Featured Image

What happens when you outsource your culture to another brand

Ever heard of a “quality escape”? Me neither. 

Boeing apparently used these words recently to talk about the terrifying Alaska Airlines incident where a door plug they helped design blew out at 16,000 feet. 

It’s a funny-sounding phrase. Something you might expect an engineer to say. But given the context, I’m not super shocked that the phrase was mocked as a tone-deaf corporate euphemism in a recent New York Times opinion piece.

Look, running an airline manufacturing company must be mind-blowingly complex. Same for running an airline. That’s no excuse for not prioritizing safety, but it’s easy to forget the complexity as we all ‘hop’ on our next flight and just expect it to surprise and delight us. 

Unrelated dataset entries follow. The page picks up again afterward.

First-principles data

Task: estimate the r²SCAN result for Nb<sub>2</sub>RhAl<sub>3</sub> (P6<sub>3</sub>/mmc).
Answer: CIE L* 76, CIELAB a* 1, b* coordinate in CIELAB colour space -2 and metric chroma C*<sub>ab</sub> 2

Task: estimate the r²SCAN result for Sr<sub>2</sub>Ca<sub>2</sub>In<sub>2</sub>N (I4<sub>1</sub>/amd).
Answer: CIE L* 76, CIELAB a* 1, b* coordinate in CIELAB colour space 5 and metric chroma C*<sub>ab</sub> 5

Task: estimate the r²SCAN result for Sr<sub>3</sub>Zn<sub>4</sub>Ga<sub>4</sub> (Immm).
Answer: CIE L* 78, CIELAB a* 4, b* coordinate in CIELAB colour space 10 and metric chroma C*<sub>ab</sub> 10

Task: estimate the r²SCAN result for Y<sub>6</sub>Pd<sub>5</sub>Sn (Cmmm).
Answer: CIE L* 71, CIELAB a* 1, b* coordinate in CIELAB colour space 15 and metric chroma C*<sub>ab</sub> 15

Task: estimate the r²SCAN result for lacunar spinel GaTa<sub>4</sub>Se<sub>8</sub>.
Answer: CIE L* 65, CIELAB a* 3, b* coordinate in CIELAB colour space 2 and metric chroma C*<sub>ab</sub> 3

Q: What does r²SCAN give for MgNi3B2 (P6422)?
A: The CIE L* is 77, the CIELAB a* is 4, the b* coordinate in CIELAB colour space is 9 and the metric chroma C*<sub>ab</sub> is 9.

Task: estimate the r²SCAN result for Ca<sub>3</sub>Pt<sub>8</sub>Ge (R3m).
Answer: CIE L* 80, CIELAB a* 0.00, b* coordinate in CIELAB colour space 2 and metric chroma C*<sub>ab</sub> 2

Task: estimate the r²SCAN result for LaAgZn<sub>2</sub> (F-43m).
Answer: CIE L* 83, CIELAB a* 0.00, b* coordinate in CIELAB colour space 15 and metric chroma C*<sub>ab</sub> 15

Q: What does r²SCAN give for La2MgZn4Ga3 (P-4m2)?
A: The CIE L* is 79, the CIELAB a* is 1, the b* coordinate in CIELAB colour space is -1 and the metric chroma C*<sub>ab</sub> is 1.

Q: What does r²SCAN give for Ga<sub>5</sub>Sn (Immm)?
A: The CIE L* is 96, the CIELAB a* is -1, the b* coordinate in CIELAB colour space is 0.00 and the metric chroma C*<sub>ab</sub> is 1.

Q: What does r²SCAN give for LaCu<sub>4</sub>Zn<sub>8</sub> (I4/mmm)?
A: The CIE L* is 85, the CIELAB a* is -2, the b* coordinate in CIELAB colour space is 2 and the metric chroma C*<sub>ab</sub> is 2.

Q: What does r²SCAN give for Y<sub>2</sub>Pd<sub>2</sub>Ge (C2/c)?
A: The CIE L* is 76, the CIELAB a* is 0.00, the b* coordinate in CIELAB colour space is 6 and the metric chroma C*<sub>ab</sub> is 6.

Simulation summary

compound & space group & theory & remark & calculated least direct gap [eV] \\
\hline
HoO₆OsSr₂ & I4/m & hybrid DFT (HSE06) & 4f levels left out & 2.47 \\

D019 Fe3Ga (space group P63/mmc), Mn substituting for Fe, 1 in 18; DFT (PBEsol); energy of substitution: 0.23 eV
FeIr5In4 (space group P4/mmm, No. 123); MACE-MPA-0 (machine-learned potential); elastic stiffness constant C44: 77.15 GPa; Hill-averaged Poisson ratio: 0.369; isotropic aggregate V_P: 4.111 km s⁻¹; speed of sound (shear waves, polycrystal): 1.871 km s⁻¹; θ_D^el: 246.9 K
Co4MnAlGa2 (space group P4/mmm, No. 123); hybrid DFT (HSE06) (remark: doubtful: it includes the strain energy of another functional's geometry); enthalpy of mixing ΔH_mix from the Fm-3m end members Co2MnGa and Co2AlGa: -19.25 meV atom⁻¹
Au5Cu4, thin (001)-oriented layer, around 7 angstroms thick, outermost gold swapped out for lithium; DFT (LDA); work function: 3.20 eV
Sc2Fe3Cu (space group P63/mmc, No. 194); DFT (r2SCAN); heat of formation: -0.13 eV/atom
Ca6In2O (space group Fm-3m, No. 225); DFT (r2SCAN); lattice constant a: 9.963 Å
Cs4In2SeCl9 (space group I4/mmm, No. 139), intermediate defect pair; SCAN0 (remark: doubtful: it includes the strain energy of another functional's geometry); pair interaction energy (negative = attractive): -0.030 eV
ordered Ba0.5Sr1.5Zn(110) slab (space group C2/m, No. 12), film 4.3 angstroms in thickness; hybrid DFT (HSE06) (remark: doubtful: it includes the strain energy of another functional's geometry); surface energy γ: 0.43 J/m2
Ga3Bi2SbSe6Te3 (space group P31m, No. 157); r2SCAN+D3(BJ); cell volume per atom: 26.6 Å³ per atom
ordered Zr0.5Ti0.5Si(100) slab (space group Pmn21, No. 31), film 7.4 angstroms in thickness; DFT (PBEsol); work function: 3.79 eV
LaBrI2 (space group P21/m), neutral Li interstitial, 32-atom cell; hybrid DFT (HSE06) (remark: doubtful: the run may have ended in a false, metastable or unconverged electronic or spin state); calculated widest DOS gap near the Fermi level E_F: 3.346 eV; total spin moment m_s of the cell: 0.000 μ_B; maximum spin magnetic moment on a single atom: 0.000 μ_B
Sc5Co4Pd (space group P4/mmm), (110) surface, 4.3 Å film; hybrid DFT (HSE06); work function: 3.14 eV
NaBiTi2O6 (space group R3, No. 146), neutral Bi on the Na site, 40-atom supercell; DFT (PBEsol); calculated widest DOS gap near the Fermi level E_F: 2.470 eV; calculated HOMO-LUMO gap: 0.000 eV; vs lab value: undoped Bi0.5Na0.5TiO3 (rhombohedral perovskite, R3c): band gap 3.07 eV (powder, UV-vis absorption)
TaSnSe2(11-20) slab (space group P63/mmc, No. 194), film 8.5 angstroms in thickness; v2-sregTM; work function: 4.32 eV
Rb2MgCdF6 (space group Fm-3m), neutral Rb vacancy, 30-atom cell, from the pure elements; hybrid DFT (HSE06) (remark: doubtful: it includes the strain energy of another functional's geometry); defect formation energy: 7.49 eV
Zr2Ta2MoC5 (space group Imm2, No. 44); r2SCAN+rVV10; cell volume per atom: 11.6 Å³ per atom
BeZn3S2Se2 (space group Cmm2, No. 35); HSEsol; calculated widest DOS gap near the Fermi level E_F: 3.126 eV; calculated HOMO-LUMO gap: 3.126 eV
Ta3Nb2Mo2P7 (space group P3m1, No. 156), neutral P vacancy defect (site 6 of 7), 42-atom supercell; r2SCAN+SOC; near-Fermi-level density of states (DOS, window half-width ≈ 0.4 eV): 0.417 states/eV per atom
BaPt4In (space group F-43m, No. 216), neutral Pt vacancy defect, pure-element reservoirs, 24-atom supercell; hybrid DFT (HSE06) (remark: doubtful: it includes the strain energy of another functional's geometry); defect formation energy: 1.79 eV
Mg4La3 (space group I4/mmm, No. 139), neutral La self-interstitial, La-rich limit, 35-atom supercell; PET-OMAD-S (machine-learned potential); defect formation energy: 1.11 eV
Y3MnAl3Si2 (space group P-62m); rVV10 (remark: not the ground state); near-Fermi-level density of states (DOS, window half-width ≈ 0.4 eV): 0.499 states/eV per atom; spin polarization around the Fermi energy: -44.14 %; maximum spin magnetic moment on a single atom: 1.951 μ_B
Hf5AlPb2 (space group I4/mcm), (101) surface, 4.9 Å film; DFT (r2SCAN); work function: 4.25 eV
Ca2H3Br (space group P-3m1, No. 164); hybrid DFT (HSE06); calculated band gap E_g: 2.54 eV
CaAlSiH (space group P3m1), (11-20) surface, 10.3 Å film; r2SCAN+rVV10; calculated band gap E_g: 0.66 eV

According to PET-OMat-S (machine-learned potential), Ba2TiSnO6 [P4/mmm] (+1.5% (001) biaxial strain) has an E_strain of 5.260 meV per atom and a ⟨σ_∥⟩ (tension positive) of 3.927 GPa.
According to r2SCAN, Ag3AsSe3 [R3c] (external pressure of 1.5 GPa) has an atomic volume of 23 A^3/atom. When Ag3AsSe3 (R3c) at ambient pressure is measured, the volume is 23.06 Å³/atom (diffraction).
According to revTPSS, SnSi2O6 [C2] (-0.8% (001) biaxial strain) has a hole conductivity effective mass (directional harmonic mean) of 2.924 m_0, an E_strain of 0.876 meV per atom and a ⟨σ_∥⟩ (tension positive) of -0.448 GPa.
According to PBE, NaGa4 [I4/mmm] has a unit-cell edge length a of 4.283 Å, a unit-cell parameter c of 11.41 Å, a density ρ of 4.790 g cm⁻³ and an average nearest-neighbor distance ⟨d_NN⟩ of 2.732 Å. Experimentally, it has a = 4.23, c = 11.272 Å (diffraction).
At the PBE+D3(BJ) level, InGaS2 [P-6m2] (remark: without LO-TO splitting) shows a top zone-centre optical mode of 332 cm-1.
According to RPBE, Ge3Si3N8 [R3] has a CBM effective mass of 0.34 m_0.
At the CHGNet 0.3.0 (machine-learned potential) level, SnSiO4 [Cmmm] (uniaxially strained by -1.6% along [100]) shows an atomic volume of 10 A^3/atom.
According to PBE, RuNiAl3 [I4mm] (external pressure of 7.5 GPa) has an atomic volume of 13 A^3/atom.
According to PET-OMAD-S+D3(BJ) (machine-learned potential), Al3B3N4As2 [P3m1] (external pressure of 3 GPa) has an atomic volume of 11 A^3/atom.
According to PET-OMat-S (machine-learned potential), CdMnS2 [R3m] (remark: not the ground state) has an atomic volume of 24 A^3/atom.
At the PBE level, Mn3Al [Fm-3m] (remark: not the ground state) shows an atomic volume of 12 A^3/atom.
According to PBE+D3(BJ), ZrSSe [P3m1] (uniaxially strained by -1.2% along [11-20]) has a lowest q = 0 optical phonon frequency ν_opt (minus sign if imaginary) of 114.0 cm-1.
According to r2SCAN, Sn2Ge2SeTe3 [Cm] (uniaxially strained by +0.8% along [001]) has a CBM effective mass of 0.18 m_0.
At the PBE level, NbAs [P6_3/mmc] shows a N(E) within ~0.2 eV of E_F of 0.415 states/eV per atom, a Fermi-surface average of v_F of 3.149 10⁵ m/s, a G_H of 91.86 GPa, a Hill-averaged Young's modulus of 230.9 GPa and a relative energy vs. the I41md polymorph of 56.78 meV per atom.
According to PBE, NaNbS2 [P6_3/mmc] (-0.75% (0001) biaxial strain) has an E_strain of 1.440 meV per atom and a ⟨σ_∥⟩ (tension positive) of -1.483 GPa.
According to PBEsol, YScGaN3 [Imm2] (-3% (001) biaxial strain) has a CBM effective mass of 0.34 m_0.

Computed values

| Crystal | Space group | Theory | Computed Eg [eV] |
|---|---|---|---|
| Ba2 H2 Se1 | I4/mmm | DFT (LDA) | 2.1 |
Computed values

At the PBE+D2 level, Co-site Fe (FeCo) (site 1 of 4) in CoPd (P3m1, No. 156) (25% Fe) shows a density of states within about 0.4 eV of the Fermi level of 0.927 states/eV per atom, a spin polarisation near the Fermi level of -62.61 %, a net spin moment of the cell of 9.636 μB and a largest spin moment on one atom of 2.894 μB.
At the DFT (PBE) level, KCu$_4$S$_3$ (P4/mmm, No. 123) (remark: doubtful) shows a density of states within about 0.4 eV of the Fermi level of 0.405 states/eV per atom.
At the r²SCAN+D3(BJ)-ATM level, AgAl (R-3m, No. 166) (remark: doubtful) shows a density of states within about 0.4 eV of the Fermi level of 0.309 states/eV per atom.
According to r2SCAN meta-GGA, orthorhombic osmium diboride has a density of states within about 0.4 eV of the Fermi level of 0.201 states/eV per atom.
At the DFT (PBE) level, a neutral W antisite on the Si site (WSi) (next to 2 Nb, 5 Si and 3 W) in WNbSi$_4$ (C2/m, No. 12) (36-atom cell) shows a density of states within about 0.4 eV of the Fermi level of 0.276 states/eV per atom.
According to vdW-DF, a Nb substitutional (NbCu) in copper (Fm-3m, No. 225) (1 in 27) has a density of states within about 0.4 eV of the Fermi level of 0.430 states/eV per atom.
At the DFT (PBEsol) level, IrRh$_2$Sn (I4/mmm, No. 139) (remark: doubtful) shows a density of states within about 0.4 eV of the Fermi level of 0.985 states/eV per atom.
According to DFT-LDA, a neutral O self-interstitial (O$_{i}$) in rutile iridium(IV) oxide (24-atom cell) has a density of states within about 0.4 eV of the Fermi level of 0.475 states/eV per atom.
According to WC, ZrPtSi$_2$ (Pmn2$_1$, No. 31) has a density of states within about 0.4 eV of the Fermi level of 0.347 states/eV per atom.
According to DFT (PBEsol), a neutral Sb antisite on the As site (SbAs) in Sb$_2$AsS$_2$ (C2/m, No. 12) (30-atom cell) (remark: doubtful: the average over energy may be far from the value at the Fermi level itself, and can even change the other way) has a density of states within about 0.4 eV of the Fermi level of 0.059 states/eV per atom.
At the DFT (PBE) level, a neutral Se vacancy (site 5 of 6) in HfTaSe3Te (Pm) (24-atom cell) shows a density of states within about 0.4 eV of the Fermi level of 0.412 states/eV per atom.
According to DFT (PBEsol), HfNb$_2$CN$_2$ (P-3m1, No. 164) has a density of states within about 0.4 eV of the Fermi level of 0.359 states/eV per atom.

For anyone in charge of overseeing brand at big B2B companies like a Boeing or an Alaska Airlines–one that partners with other providers who do lots of M&A–the difficult lesson here is that your brand is not only connected to your culture, it’s connected to your partner’s culture, whether you like it or not. 

Alaska Airlines’ brand, for example, is linked to Boeing’s culture (itself a product of a McDonnell Douglas acquisition) and to the culture of Spirit AeroSystems, which apparently builds the 737 Max fuselage for Boeing. That’s a lot of culture melding.

This painful reality for Alaska Airlines’ brand was on full display when it was mocked on Saturday Night Live. In this sketch, Alaska Airlines’ brand took the hit for the plane’s problem. Spirit’s did too, but not Boeing.  

So, what can CEOs and CMOs at big B2B companies do to manage this big brand risk? For one, it starts with ensuring your company culture is actually delivering on the values that matter. 

Next, it means ensuring your partners really, truly live by the same beliefs that you do.

In other words, today’s big B2B brands need to manage culture the way they manage sustainable supply chains. They need to worry about what their people believe and do AND what their suppliers’ people believe and do–just like they need to minimize the impact of their suppliers on the environment. 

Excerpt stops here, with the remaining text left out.